Voting officers of the American units in the British sector say that no accurate record has been kept of the numbers who have voted, but they believe that more than 50 percent have done so.
It would make an interesting report to canvass some of the soldiers who are now involved in bitter fighting, for their opinions of the candidates, but there is a stiffly-worded federal statute which prohibits questioning any member of the Armed Forces as to whom he intends to vote for, or has voted for.
This statute, which was called to my attention by the voting officers, was passed by this Congress. It specifically bans questioning along this line for the purpose of newspaper or radio reporting.
There is relatively little discussion of the election among troops in the forward areas, but from what I have overheard, it appears that the condition I encountered last June, when I interviewed a group of paratroopers who were about to jump on D-Day and found them solidly for President Roosevelt, has undergone some changes.

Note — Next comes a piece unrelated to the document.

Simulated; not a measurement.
{"formula": "LaRuGe2", "space_group": "Pnma", "property": "optical response and colour of a metal", "method": {"name": "r²SCAN", "program": "dft", "known_error": "In our tests on 21 metals, its reflectance near 633 nm missed the measured one by 4 percentage points in the median, but by 19 to 28 in copper, TiN and AuAl₂, and in an earlier test by 38 in VN."}, "notes": ["The spectrum is that of independent particles, without local fields or spin–orbit coupling. The free electrons' damping isn't calculated, but taken as 0.1 eV. The transitions between bands are smeared by 0.1 eV, and their lifetimes, which would smooth peaks and dips, are left out.", "A reflectance is a flat surface's at normal incidence, and the colour is that of its mirror reflection in daylight. They and ε are means over polarisations. The film is free-standing and has that mean ε, and the sunlight is AM1.5G. The sphere is far smaller than the wavelength, and a value for a range is a mean over photon energy.", "r²SCAN misplaces the f levels of La, so the transitions from or to them are unreliable.", "The lowest plasmon is taken as the first energy at which ε₁ rises through zero with an ε₂ under 2, or under 5 if that zero is sharp. The strongest peak of energy loss can lie far higher. Over 8 eV ε₁ often grazes zero, so the plasmon can be many eV wide, and another zero could have counted. Its energy hasn't been tested against measurement."], "caution": "The crystal's structure or ground state is in some doubt; see the notes after the results.", "structure": {"cell": {"a": 7.207, "b": 4.339, "c": 10.514}, "sites": [["La", "4c", 0.1679, 0.25, 0.125], ["Ru", "4c", 0.4885, 0.25, 0.8897], ["Ge", "4c", 0.1398, 0.25, 0.8181], ["Ge", "4c", 0.1748, 0.25, 0.4201]], "relaxed_in": "r²SCAN", "starting_structure": "a calculated one from the Alexandria database"}, "values": {"unscreened_plasma_energy_of_free_electrons_eV": 2.31, "least_unscreened_plasma_energy_over_polarisations_eV": 1.52, "polarisation_of_plasmon_and_onset": "along a", "lowest_plasmon_eV": 15.15, "interband_onset_eV": null, "reflectance_percent": {"450 nm": 45, "550 nm": 47, "633 nm": 51, "650 nm": 51}, "permittivity_at_633_nm": {"ε1": 1.8, "ε2": 18}, "interband_ε2": {"0.5 eV": 44, "0.75 eV": 44, "1 eV": 41, "1.25 eV": 28, "1.5 eV": 23, "2 eV": 18, "3 eV": 12, "5 eV": 9.5}, "colour_CIELAB": {"L*": 74, "a*": 2, "b*": 3, "C*": 4}, "sunlight_absorbed_by_an_opaque_piece_percent": 47, "daylight_through_a_10_nm_film_percent": 28, "width_of_hyperbolic_range_eV": 0.0, "absorption_of_a_small_sphere_in_water_um2_per_um3": {"400 to 700 nm": 16, "700 to 1350 nm": 5.3}, "mean_interband_ε2_from_800_to_2500_nm": 36}, "ground_state": {"method": "r²SCAN", "program": "dft", "energy_above_hull_meV_per_atom": 39, "magnetic_order": "none"}, "notes_on_the_results": {"notes": ["The free electrons' plasma energy is 2.31 eV (2.8 along a, 2.4 along b and 1.5 along c). The plasmon is given for light polarised along a, where the crystal conducts best. That polarisation's ε₁ first rises through zero at 0.58 eV, but with an ε₂ of 29 that is too damped to count as a plasmon. The lowest zero that is sharp, or has little loss, is the plasmon at 15.15 eV.", "For light polarised along a, the ε₂ of the transitions between bands is already over 1 at 0.3 eV, the lowest energy that is looked at, so no onset is given. A clear window, in which it stays under 1 just above the plasmon, is looked for only where the plasmon lies under 5 eV.", "At 633 nm, depending on the polarisation, it reflects 52% along a, 52% along b and 48% along c, a contrast of 4 points.", "The absorption of a small sphere of it in water has no strong, clear peak between 0.5 and 5 eV, but rises to 49 μm² per μm³ by 5 eV. The sphere's plasmon needs ε₁ near −3.5 and a small ε₂.", "From 4.86 eV to 5.61 eV, ε₁ is negative for one polarisation and positive for another, and that is the widest of several such stretches. But to count as hyperbolic it has to be larger in size than ε₂ in both, and no such range is 0.05 eV wide. Within that stretch it comes nearest at 5.48 eV, where ε is −0.57 + 9.3i along a, −0.27 + 10i along b and 0.31 + 8.9i along c.", "The remaining notes are on the crystal's structure and ground state.", "Another structure of this formula, one built by analogy with a form of LaRuSi₂, in space group P2_1/m, lies 35 meV per atom below the crystal."]}, "run_times": {"this_property": ["r²SCAN single point with independent-particle optics (16 atoms, 200 k-points, 100-point k-mesh for the optics, 274 bands, k·p interpolation between the k-points): 79 s on 16 vCPUs (Intel Xeon)."]}}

In the few discussions I have heard, Governor Dewey does not lack supporters.
Arguments follow conventional lines. Roosevelt supporters are urging the retention of the midstream horse, and decrying Governor Dewey’s presumed lack of experience in military and world problems, while Dewey supporters deplore indefinite multiplication terms for one President, and insist that the war is now in such a stage that it is certain to be won, no matter who is President.
There is some spirit of disappointment among soldiers, as among civilians at home, that the war, which many had hoped would fold up before November, now seems likely to go into and perhaps through the winter. But most votes here were already cast before this became clear. It is doubtful whether it would influence political preference much in any case.
Army regulations stringently ban electioneering, and there almost certainly has been nothing of that character. The effort continues to bring out the soldier vote, in the sense that voting officers, who have been appointed for all units down to company units, are more or less constantly urged to make sure that every soldier knows of his right to vote, and is fully acquainted with the machinery by which he can make his vote count.